The Counter-Strike 2 limited test beta launched on March 22. Since then, Valve has been implementing new features, renovating old ones, and trying to balance it all.
With Valve being Valve, that process has taken a while. Six whole months of limited testing may have finally brought us to a semi-official CS2 release date. Yet after all this time and all the delays, Sept. 27 still somehow feels as if Valve is rushing it.
With a promised summer 2023 CS2 launch, it was inevitable that the community would start asking for the game as soon as they saw the sun two days in a row, especially those without access to the limited test beta. Valve doesn’t play that game. The publisher just went about its business—an update here, an update there, biding its time.

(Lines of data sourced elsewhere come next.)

Approximate values from a learned model for possibly hypothetical materials:

ML-r²SCAN+U run on SrYCr2O8 (F222) finished: B0 = 103 GPa
ML-r²SCAN run on rhombohedral GaTi₂C (R3m) finished: B0 = 151 GPa
ML-r²SCAN run on tetragonal Nb₃HfC₃N (P4mm) finished: B0 = 296 GPa
ML-r²SCAN run on rhombohedral MoV₃Nb₂ (R-3m) finished: B0 = 208 GPa
ML-r²SCAN run on tetragonal Hf₃B (P4₂/n) finished: B0 = 137 GPa
ML-r²SCAN run on Mo15Ir2Pd3C20 (P3m1) finished: B0 = 339 GPa
ML-r²SCAN run on hexagonal Sn₂Cu₂Ga₂MgY₁₅ (P-6m2) finished: B0 = 55 GPa
ML-r²SCAN run on rhombohedral Bi₃V₄Be₆PO₂₃ (R3) finished: B0 = 84 GPa
ML-r²SCAN+D4 run on monoclinic Sc₃Po₂Te₄S₃ (P2₁/m) finished: B0 = 27.8 GPa
ML-r²SCAN run on triclinic LiSb₃ (P1) finished: B0 = 20.1 GPa
ML-r²SCAN run on cubic ZnNiNb₆ (Pm-3) finished: B0 = 177 GPa
ML-r²SCAN+rVV10 run on TlZn3TiTa3O14 (P21/c) finished: B0 = 192 GPa
ML-r²SCAN+rVV10 run on monoclinic Bi₅In₄Be₃S₂ (Pm) finished: B0 = 42.4 GPa
ML-GGA-PBEsol run on monoclinic IrYCa₂O₆ (P2₁/c) finished: B0 = 155 GPa
ML-r²SCAN+rVV10 run on monoclinic ZnHfPN₃ (Cc) finished: B0 = 169 GPa
ML-r²SCAN run on Al2GePbAs2O12 (Cmm2) finished: B0 = 225 GPa
ML-r²SCAN run on Hf4PdInN2 (P-3m1) finished: B0 = 172 GPa
ML-r²SCAN+U run on monoclinic LaH₂V₃O₁₀ (P2₁/c) finished: B0 = 51.6 GPa
ML-r²SCAN run on monoclinic NiCaF₆ (C2/m) finished: B0 = 40.7 GPa
ML-r²SCAN run on LaAgZnAl (F-43m) finished: B0 = 74 GPa
ML-r²SCAN+rVV10 run on hexagonal SnAlBa₂N (P6/mmm) finished: B0 = 43.4 GPa
ML-r²SCAN run on LaPdPtSi (P1) finished: B0 = 119 GPa
ML-r²SCAN run on LaYPd2Ge4 (Pm) finished: B0 = 99 GPa
ML-r²SCAN run on trigonal Y₇Si₁₄Sn₂Pd₁₃Au₄ (P3) finished: B0 = 132 GPa
ML-r²SCAN run on Au6InSn (I4/mmm) finished: B0 = 115 GPa
ML-r²SCAN run on In2HfCu2Al5 (P4/mmm) finished: B0 = 95 GPa
ML-r²SCAN run on triclinic W₇HfY₇SiO₃₂ (P1) finished: B0 = 158 GPa
ML-r²SCAN run on trigonal Ni₃Sc₅As₅P₂Se (P3m1) finished: B0 = 106 GPa
ML-r²SCAN+U run on monoclinic MoFeCa₃O₇ (Cm) finished: B0 = 130 GPa
ML-r²SCAN run on tetragonal In₂Pd₈Te (P4/mmm) finished: B0 = 148 GPa
ML-r²SCAN run on SrNi4As3 (P4/mmm) finished: B0 = 89 GPa
ML-r²SCAN+U run on monoclinic Os₃Mn₂La₃O₁₄ (C2) finished: B0 = 161 GPa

crystal & symmetry & method & interband part of Im ε(ω) at a photon energy of 1 eV \\
\hline
orthorhombic Sc$_{3}$YTe$_{2}$ & Cmmm, #65 & ML-r2SCAN+rVV10 & 22.5 \\
YCo2SiH & I4mm & ML-DFT (r2SCAN) & 31.8 \\
tetragonal La$_{4}$Ti$_{14}$FeNi$_{3}$ & P4mm, #99 & ML-DFT (r2SCAN) & 46.5 \\
Hf4ZrSiNi2Rh11 & P3m1 & ML-DFT (r2SCAN) & 39.2 \\
La8Sb3AsSe4 & R-3m & ML-r2SCAN+rVV10 & 0.86 \\
tetragonal YPt$_{2}$B$_{2}$C & I4/mmm, #139 & ML-DFT (r2SCAN) & 11.3 \\
tetragonal Ba$_{2}$Sb$_{2}$OSe$_{2}$F$_{2}$ & I4/mmm, #139 & ML-DFT (r2SCAN) & 5.6 \\
orthorhombic WPdIn & Cmcm, #63 & ML-DFT (r2SCAN) & 28.3 \\
orthorhombic Nb$_{8}$Si$_{8}$Ag$_{7}$Pd & Pnma, #62 & ML-DFT (r2SCAN) & 35.1 \\
orthorhombic La$_{2}$Mg$_{4}$NiRu & Amm2, #38 & ML-DFT (r2SCAN) & 30.0 \\
orthorhombic CaAl$_{3}$Cd$_{2}$SiGe & I2$_{1}$2$_{1}$2$_{1}$, #24 & ML-DFT (r2SCAN) & 22.9 \\
orthorhombic Sc$_{2}$Ni$_{2}$Hg & Cmmm, #65 & ML-DFT (r2SCAN) & 27.1 \\
Rh2Pt & Pnma & ML-DFT (r2SCAN) & 61 \\
VB & Cmcm & ML-DFT (r2SCAN) & 39.8 \\
tetragonal Y$_{3}$Co$_{2}$Cu & P4/mmm, #123 & ML-DFT (r2SCAN) & 20.3 \\
Mo3InTe & Pmc21 & ML-DFT (r2SCAN) & 25.1 \\
orthorhombic ScAg$_{4}$P$_{2}$ & Cmmm, #65 & ML-DFT (r2SCAN) & 20.5 \\
trigonal MgAg$_{2}$ZnGa & P3m1, #156 & ML-DFT (r2SCAN) & 12.5 \\
orthorhombic V$_{2}$RhIr$_{5}$ & Amm2, #38 & ML-DFT (r2SCAN) & 41.2 \\
tetragonal SrNiIrAl$_{2}$ & I-4m2, #119 & ML-DFT (r2SCAN) & 30.8 \\
Hf5Ru4Cu & P4/mmm & ML-DFT (r2SCAN) & 27.3 \\
rhombohedral Ta$_{6}$Ti$_{2}$PtRh$_{3}$ & R3, #146 & ML-DFT (r2SCAN) & 54.7 \\
orthorhombic Ca$_{6}$AgPd$_{5}$ & Cmmm, #65 & ML-DFT (r2SCAN) & 47.6 \\
Ho12In2AgBi2Au & P-6m2 & ML-DFT (r2SCAN) & 29.9 \\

And so the months passed by, summer came and went, and after months of waiting, fans might finally get what they’ve wanted—kind of.
“What are you doing next Wednesday?” That’s what the official CS2 account tweeted on Sept. 20, giving us the closest thing to a release date without actually announcing it. It would be downright sadistic on Valve’s part to not release CS2 on Sept. 27 after that, but we’ll assume even the notorious video game publishing sloth won’t dare do that to its fans. Our issue isn’t with another potential delay—quite the opposite. After months of stoically resisting the pressure of launching CS2, Valve now appears to be rushing the game out the door.
There has been some criticism thrown CS2’s way since the very beginning, mostly revolving around its heavier movement. And the number of problems players are bringing up in recent weeks is actually going up, not down.
Valve is forcing 64 tick rates on everyone, and people don’t like that. Holding an angle in CS2 is borderline impossible, and people don’t like that. Valve can’t handle cheaters in the beta, and surprise, surprise—people don’t like that. Though the opinion of pro players isn’t the be-all, end-all of CS2 debates, their current consensus that the game isn’t ready should not be ignored.
Fans of a game or a series will always try to compare a new entry to what they are familiar with, and there’s no doubt some in the community are doing that with CS:GO and CS2. That’s why we want to stress that CS2 does not need to be CS:GO 2.0 to get our stamp of approval; it simply needs to be ready.
Unless Valve pulls out the magic wand and fixes every major issue at hand with a day one patch, we can’t help but be baffled that a game entering its seventh month of beta testing is seemingly inexplicably being rushed out during a period that’s seen it criticized more than ever before.